### Directions
Using the passage on opening an account, explain why the writer did not want to put the extra money in the Sacco. Keep the explanation to three sentences at most.

### Passage shown
I remember telling GB I’d open it, and he asked, “Sweetheart, what’s this account going to be for?”

And I told him, “I honestly don’t know. But I have a feeling I should have one.”

So I carried on as I’d planned. I went to the company's offices, got my paperwork in order – ID, PIN and the usual requirements – then emailed them to wait for my account number. They emailed it back the next day.

I sent Sh2,500 to activate the account and I was in business.

That was July 2018. We’re now in April – I can tell you with confidence what the account is for. (And why you should consider having one yourself.)

So here’s the thing: I had a couple of side-hustles last year that returned some good income.

It was excess money. Money I didn’t need right away but which I knew I’d need someday soon, either for an emergency or to reinvest in another project.

I didn’t want to put the money in my Sacco because that’d mean it was inaccessible to me; I would only access it through a loan. Borrowing my own money is one of the biggest ironies of a Sacco. And, before I’d get my own money through this loan, there’d be the lengthy and painful process of making the loan application. (To tell you the truth, filing that paperwork gives me the headache of all headaches. Especially searching for guarantors. It’s utterly off-putting.)

### Data
{"compound": "Ga1 Mg2 N4 P1", "space_group": "Pmn21", "method": "r2SCAN+D3(BJ)", "average volume per atom [Å³ per atom]": 10.9}
{"compound": "ordered In0.25Ga0.75Te0.75Se0.25", "space_group": "P3m1", "system": "biaxially strained by -1.5% in the (0001) plane", "method": "DSH", "calculated smallest valence-to-conduction band gap at the same k-point [eV]": 1.900}
{"compound": "Bi1 Hg1 O1 S1", "space_group": "C2", "method": "r2SCAN", "electron effective mass [m₀]": 0.37}
{"compound": "SrCuBiSe3", "space_group": "P21/m", "method": "PBEsol", "calculated electronic band gap [eV]": 0.64}
{"compound": "Au2 Mo1", "space_group": "C2/c", "method": "r2SCAN+rVV10", "frequency of the lowest Γ-point optical mode (negative values denote imaginary frequencies) [1/cm]": -84.38}
{"compound": "Ag2 Cu2 Te4 Ti1", "space_group": "I-42m", "system": "biaxially strained by -0.75% in the (001) plane", "method": "r2SCAN", "average volume per atom [Å³ per atom]": 26.4}
{"compound": "Pt1 S6 Sn1 Ti1", "space_group": "R3", "system": "biaxially strained by -1.2% in the (0001) plane", "method": "r2SCAN+D3(BJ)", "calculated smallest valence-to-conduction band gap at the same k-point [eV]": 1.158}
{"compound": "ordered ZnIn0.5Ga1.5O4", "space_group": "R-3m", "method": "PBEsol", "second-order elastic constant C33 [GPa]": 319.5, "second-order elastic constant C44 [GPa]": 66.48, "Hill-averaged Poisson ratio": 0.310, "longitudinal wave velocity of the polycrystalline aggregate [km s⁻¹]": 6.574, "transverse elastic wave velocity in the polycrystal [km s⁻¹]": 3.448, "ΘD (elastic) [K]": 517.3}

BaLa₂Te₃ (Immm, orthorhombic) by r2SCAN+rVV10 -> cell volume per atom 36.2 Å³/atom
ScSI (Pmmn) by r2SCAN+rVV10 -> n(Sc 3d) per atom summed over filled states 1.6, n(S 3p) per atom summed over filled states 4.8, DOS-weighted average of E − E_VBM over occupied S 3p states -2.52 eV, n(I 5p) per atom summed over filled states 5.3, DOS-weighted average of E − E_VBM over occupied I 5p states -1.60 eV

Compound	Space group	Method	Result
CrCu₃F₈	C2, monoclinic	r2SCAN+U	shortest Cr–F bond length 1.89 angstrom; shortest Cu–F bond length 1.91 angstrom
AgCu₂F₈In	I4̄, tetragonal	r²SCAN	net spin moment 0.17 μ_B/atom
I₆Sc₂Tl	C2/m, monoclinic	r2SCAN+rVV10 shifted to the HSE06 gap	theoretical E_onset − E_g 0.19 eV; photon energy hν at the 10 per micron onset of direct absorption 1.48 eV; coefficient of direct absorption for 589 nm light 0.21 per μm; maximum theoretical PV efficiency for a 0.5-micrometer-thick absorber (direct absorption only) 23.8 %
CrI₆V	C2/c, monoclinic	r2SCAN+U+rVV10	energy above hull (E_hull) 3 meV/atom; density ρ 5.14 g/cm3; heat of formation with spin-orbit effects included -0.559 eV atom⁻¹
GeNiO₆Sc₂	R3, rhombohedral	r2SCAN+U shifted to the HSE06 gap	long-wavelength refractive index 2.00; electronic part of the relative permittivity (ε_el) 3.99; real part of the complex refractive index at 589 nm 2.03; long-wavelength birefringence 0.041; birefringence Δn at 589 nm 0.042; Abbe value 40
CaWF5	C2/c	r2SCAN+U	average on-site plus induced spin moment μ_s per W 3 μ_B
ordered Ag₂Te₀.₅Se₀.₅	C2/c, monoclinic	r²SCAN	Ag 4d contribution to N(E_F) in states per eV per Ag atom 0.009; Te 5s contribution to N(E_F) in states per eV per Te atom 0.002; Te 5p contribution to N(E_F) in states per eV per Te atom 0.066; Se 4p contribution to N(E_F) in states per eV per Se atom 0.032
Y3Rh9Ga3Si2	P-62m	r²SCAN	per-atom electron population of the occupied Ga(4p) states 2.2; E_F-referenced center of mass of the occupied Ga 4p partial DOS -3.25 eV; per-atom electron population of the occupied Si(3p) states 2.6; E_F-referenced center of mass of the occupied Si 3p partial DOS -4.43 eV
AsCa₂H	P4/nmm, tetragonal	r²SCAN	electron effective mass 0.60 m_0
ClCs₂I₅Th	I4mm, tetragonal	r2SCAN+rVV10	density ρ 4.74 g/cm3
BaCrLi₃N₃	R3̄, rhombohedral	r²SCAN	shortest Cr–N bond length 1.76 angstrom; shortest Li–N bond length 2.08 angstrom; shortest Ba–N bond length 2.76 angstrom
MoNiNpO₆	P3̄1c, trigonal	r2SCAN+U	net magnetization 0.11 T
MoTi₂V	F4̄3m, cubic	r²SCAN	per-atom electron population of the occupied Ti(3d) states 2.9; E_F-referenced center of mass of the occupied Ti 3d partial DOS -1.45 eV; per-atom electron population of the occupied V(3d) states 3.9; E_F-referenced center of mass of the occupied V 3d partial DOS -1.56 eV; per-atom electron population of the occupied Mo(4d) states 5.5; E_F-referenced center of mass of the occupied Mo 4d partial DOS -1.85 eV
Ca₂Cu₂Pt	Immm, orthorhombic	r²SCAN	reflectance dip wavelength 560 nm; reflectivity at the bottom of the spectral dip 44 %
Ce₂O₉SiTi₂	C2/m, monoclinic	r2SCAN+U	net spin moment 0.00 μ_B/atom
Na3Ca3ReO8	R-3m	r²SCAN	band gap E_g neglecting spin-orbit coupling (r2SCAN) 1.81 eV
Simulation summary

Within SevenNet-0 (machine-learned potential), trigonal BaTiRuO$_{6}$ in P$\bar{3}$1c is found to have a volume of 15 Å³/atom.
Within HSE03, MgY2S3 in P-3m1 is found to have a volume of 20 Å³/atom.
Within PET-OMat-S+D3(BJ) (machine-learned potential), monoclinic ordered GaTa$_{0.25}$Nb$_{0.75}$O$_{4}$ in C2 is found to have a volume of 11 Å³/atom.
Within PBEsol, tetragonal K$_{2}$HgSiTe$_{4}$ in I$\bar{4}$2m is found to have a volume of 32 Å³/atom.
Within HSE06, hexagonal YNi$_{3}$B$_{2}$ in P6/mmm is found to have a volume of 11 Å³/atom.
Within HSE06+D3(BJ), monoclinic C$_{20}$H$_{8}$S$_{2}$ in P2$_{1}$/c (at 4.5 GPa) is found to have a volume of 9 Å³/atom. Measurements on C20H8S2 (P21/c) at ambient pressure find a volume of 10.75 Å³/atom (173 K, diffraction).
Within PBEsol, hexagonal TiS in P$\bar{6}$m2 (at 8 GPa) is found to have a volume of 14 Å³/atom. In the lab, TiS (R-3m) at ambient pressure shows a volume of 14.86 Å³/atom (diffraction).
orthorhombic CaCe$_{3}$Se$_{4}$ in Cmmm was studied in PBEsol, where its volume equals 25 Å³/atom.
monoclinic Lu$_{2}$Hf$_{2}$O$_{7}$ in C2/m was studied in MACE-MPA-0 (machine-learned potential), where its volume equals 16 Å³/atom.
Within HSEsol, trigonal Sr$_{3}$Bi$_{2}$ in P$\bar{3}$m1 is found to have a volume of 39 Å³/atom.
FeAu5Ag2 in I4/mmm was studied in r2SCAN+rVV10, where its volume equals 17 Å³/atom.
Fe2NiPb in P4/mmm was studied in WC, where its volume equals 14 Å³/atom.
cubic ZnNbF$_{6}$ in Fm$\bar{3}$m (-0.5% biaxial strain in the (001) plane) was studied in vdW-DF-C09, where its volume equals 16 Å³/atom.
tetragonal ordered LaPd$_{2}$Ga$_{0.5}$Al$_{1.5}$ in P$\bar{4}$m2 was studied in PBEsol, where its volume equals 19 Å³/atom.
trigonal HfTaSe$_{4}$ in P$\bar{3}$m1 (+0.5% biaxial strain in the (0001) plane) was studied in r2SCAN+D3(BJ), where its volume equals 24 Å³/atom.
Within r²SCAN, CsHSe in P21/m is found to have a volume of 34 Å³/atom.
tetragonal ordered PbHf$_{0.5}$Ti$_{0.5}$O$_{3}$ in P4/mmm was studied in r²SCAN, where its volume equals 13 Å³/atom.
tetragonal Ni$_{2}$Al$_{3}$ in I4/mmm (+2.4% uniaxial strain along [100]) was studied in N12, where its volume equals 12 Å³/atom.
Within r²SCAN, BaCaAsBr in R-3m is found to have a volume of 35 Å³/atom.
Within EAM (force field), orthorhombic Pt$_{5}$Al$_{3}$ in Cmmm (remark: doubtful: it relaxed to a cell whose proportions differ from the given one's by over 8%) is found to have a volume of 15 Å³/atom.
Within BLYP+D3(BJ), Se in R-3m (at 4 GPa) is found to have a volume of 24 Å³/atom. Experiment gives Se (P21/c) at ambient pressure a volume of 29.81 Å³/atom (299 K, diffraction).
rhombohedral Cd$_{4}$Be$_{3}$S$_{6}$Se in R3m was studied in PET-OMat-S+D3(BJ) (machine-learned potential), where its volume equals 20 Å³/atom.
Within EAM (force field), orthorhombic Fe$_{2}$CoPt$_{2}$Ni$_{3}$ in Pmmm (at 16 GPa) is found to have a volume of 11 Å³/atom.
Within PBEsol, tetragonal Cs$_{2}$NaSbO$_{4}$ in I$\bar{4}$ is found to have a volume of 21 Å³/atom.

### Response
Money put in the Sacco would have been inaccessible to the writer except through a loan. Getting that loan would first have meant a lengthy and painful application process, including paperwork and a search for guarantors that the writer finds utterly off-putting.